It is most certainly what is called a “first world problem.” The road I normally drive to work is closed. For a week. If you don’t count the road I live one, it’s one of three roads I travel each morning from home to work. The road I live on happens to be a four-mile-long dirt road and luckily I live at one of the ends, just off the first of those three roads (all paved and mostly navigable at forty plus miles per hour) I take to work. Except now that first paved road is closed. Just a small section. Right at the end of my dirt road. And so, for this week, my only way out is to travel across the four-mile-long dirt road. It’s slow. It’s bumpy. It has a few hairpin turns. It’s narrow. And it’s really, really dusty. It’s not unusual to encounter runners, walkers, riders on horseback, and deer on my dusty, narrow dirt road. In some spots it’s barely one car wide. Did I mention it’s slow? Traveling this route adds about 15 minutes to my drive. Each way. 15 minutes is not insignificant in the early morning.
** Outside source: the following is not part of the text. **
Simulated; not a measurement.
{"material": "P4/mcc NbTe₄(110) on C2/c Nb₂O₅(001)", "family": "metals on semiconductors and insulators", "design": {"substrate": "Nb2O5", "film": "NbTe4", "fit": 1}, "method": "One abrupt interface between two stoichiometric slabs in vacuum, at 0 K, with the film strained to the substrate. Indices are on the axes of each space group's standard setting. Each crystal was relaxed beforehand in r²SCAN+rVV10 in VASP. The learned potential PET-MAD ranked its faces and endings, and with D3 chose the arrangement, and but for magnetic metals and some other magnets set the film's thinning and inner displacements and each slab's far face, which DFT holds as they are. r²SCAN+rVV10 in our DFT code (PAW, 480 eV, dipole correction) relaxed up to 6 Å on each side of the interface, and the same atoms of each slab alone, for up to three pairs of endings. The values are those of the pair with the highest work of separation less the cost of its two cuts, which is the potential's less what the bare slabs gain in DFT. Band edges are those of the unstrained bulk crystals in HSE06, plus any spin–orbit shift from r²SCAN in VASP, lined up by the atoms' potentials in each slab's middle, and followed to the interface along any field there.", "check_against_measurements": {"summary": "The barriers were compared with published measurements on 249 pairs, whatever face was measured and with a pair's two barriers related by its measured gap, and were 0.45 eV off for electrons and 0.53 for holes (root mean square), with the largest misses on wide gaps. Their differences between two substrates under one metal beat predicting none, though for electrons only narrowly without the gaps of over 5 eV, but those between two metals on one substrate didn't: they were 0.44 eV off against 0.38, though 70% of those measured at 0.2 eV or more had the right sign. The works were compared with those of 62 pairs, mostly from liquid drops on ceramics or glass and then raised by 28% (the median by which the solid metals' calculated surface energies exceed their liquids' measured surface tensions), and were 0.76 J/m² too high on average, most of all on nitrides, SiC and diamond, and their differences were worse than predicting none (1.04 against 0.54 J/m²). The dipole is unchecked. Where two metals' barriers were calculated to differ by 0.65 eV or more, the measured difference was typically a third of that, so a ranking of metals is the calculation's, and may not hold in real contacts. The 25 electron barriers that were calculated at 0.6 eV or less, with 1.5 eV or more for holes, were 0.5 eV too low on average. About a fifth of the library was added after this comparison: most of its magnets, ordered alloys and semimetals, every crystal of over 24 atoms, and those with Pr, Nd or a noble gas. Eleven electron barriers with those metals, seven of them Cr's, were then 0.77 eV off, or 0.43 without Cr on BN, which was 2.2 eV too low. Three more were stopped unfinished.", "properties": {"electron barrier": {"bar": "missed, with an error in a change of substrate of 0.63 eV, against a bar of 0.40 and 1.31 for predicting no change", "least_change_taken_as_resolved": "0.65 eV"}, "hole barrier": {"bar": "missed, with an error in a change of substrate of 0.80 eV, against a bar of 0.40 and 1.71 for predicting no change", "least_change_taken_as_resolved": "0.8 eV"}}, "failed": {"a barrier's change between two metals on one substrate": "an error of 0.44 eV, against a bar of 0.40 and 0.38 for predicting no change", "work of separation": "an error in a change of 1.04 J/m², against a bar of 0.45 and 0.54 for predicting no change"}}, "known_limit": "Against measurements of liquid metals on crystals with a gap, this method's works of separation did worse than predicting no change. They are those of ideal, clean faces, and can be many times the measured ones, above all on diamond, SiC and nitrides. Our DFT code often warns that a k-mesh, which is shifted off Γ, lacks the crystal's symmetry. For 107 bulk crystals with that warning, the HSE06 gaps were within 0.1 eV of VASP's. Its effect on the slabs is untested.", "warnings": ["Nothing tests how far the two crystals would react in time, or whether this interface could be grown. Other faces, endings or oxygen contents can give very different values."], "caution": "Some of these results are doubtful; see the notes after them.", "substrate": {"formula": "Nb2O5", "space_group": "C2/c", "lattice_lengths_A": [12.77, 4.868, 5.545], "face": "(001)", "cells_in_the_ending": 1, "outer_planes_before_relaxing": "O, O at 0.9 Å, Nb₂O at 1.5 Å, O at 2.2 Å", "on_the_relaxed_bare_face": "each element's outermost atom lies at a depth of 0.0 Å for O and 1.4 Å for Nb", "hse06_gap_eV": 4.11, "r2scan_rvv10_gap_without_spin_orbit_coupling_eV": 3.09, "spin_orbit_coupling_included": true, "bare_ionisation_energy_eV": 8.95, "bare_electron_affinity_eV": 4.84}, "film": {"formula": "NbTe4", "space_group": "P4/mcc", "lattice_lengths_A": [6.55, 6.55, 6.895], "face": "(110)", "cells_in_the_ending": 1, "outer_planes_before_relaxing": "Te₂, Te₂ at 1.3 Å, Nb₂ at 2.2 Å", "on_the_relaxed_bare_face": "each element's outermost atom lies at a depth of 0.0 Å for Te and 2.2 Å for Nb", "note": "The lattice lengths are the unstrained crystal's, and the bare levels the strained film's.", "bare_work_function_eV": 3.96}, "fit": "2 cells of NbTe₄(110) on 4 of Nb₂O₅(001), with [001] along [1-10], in 124.3 Å² and 256 atoms; the film is strained by −0.8% and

And…my dirt road is beautiful. Rural. Usually quiet. Expansive farms outlined by black four-board fences line the route. A rolling pasture with cows is not even a mile past my home. Just beyond that are fields with donkeys one one side and two handsome horses on the other. Some parts of the road wind between thick forests and I’m briefly surrounded by tall trees and a green canopy. I catch a glimpse of the rushing river as I pass the part of the road close to a steep drop off that runs right down to the water. I drive slowly, looking from side to side, listening to the silence before I emerge onto the paved road where I’m forced to pick up my speed, pay attention to traffic, and turn my thoughts to the day that lies ahead.
My closed road first-world, week-long problem is a gift. I know that.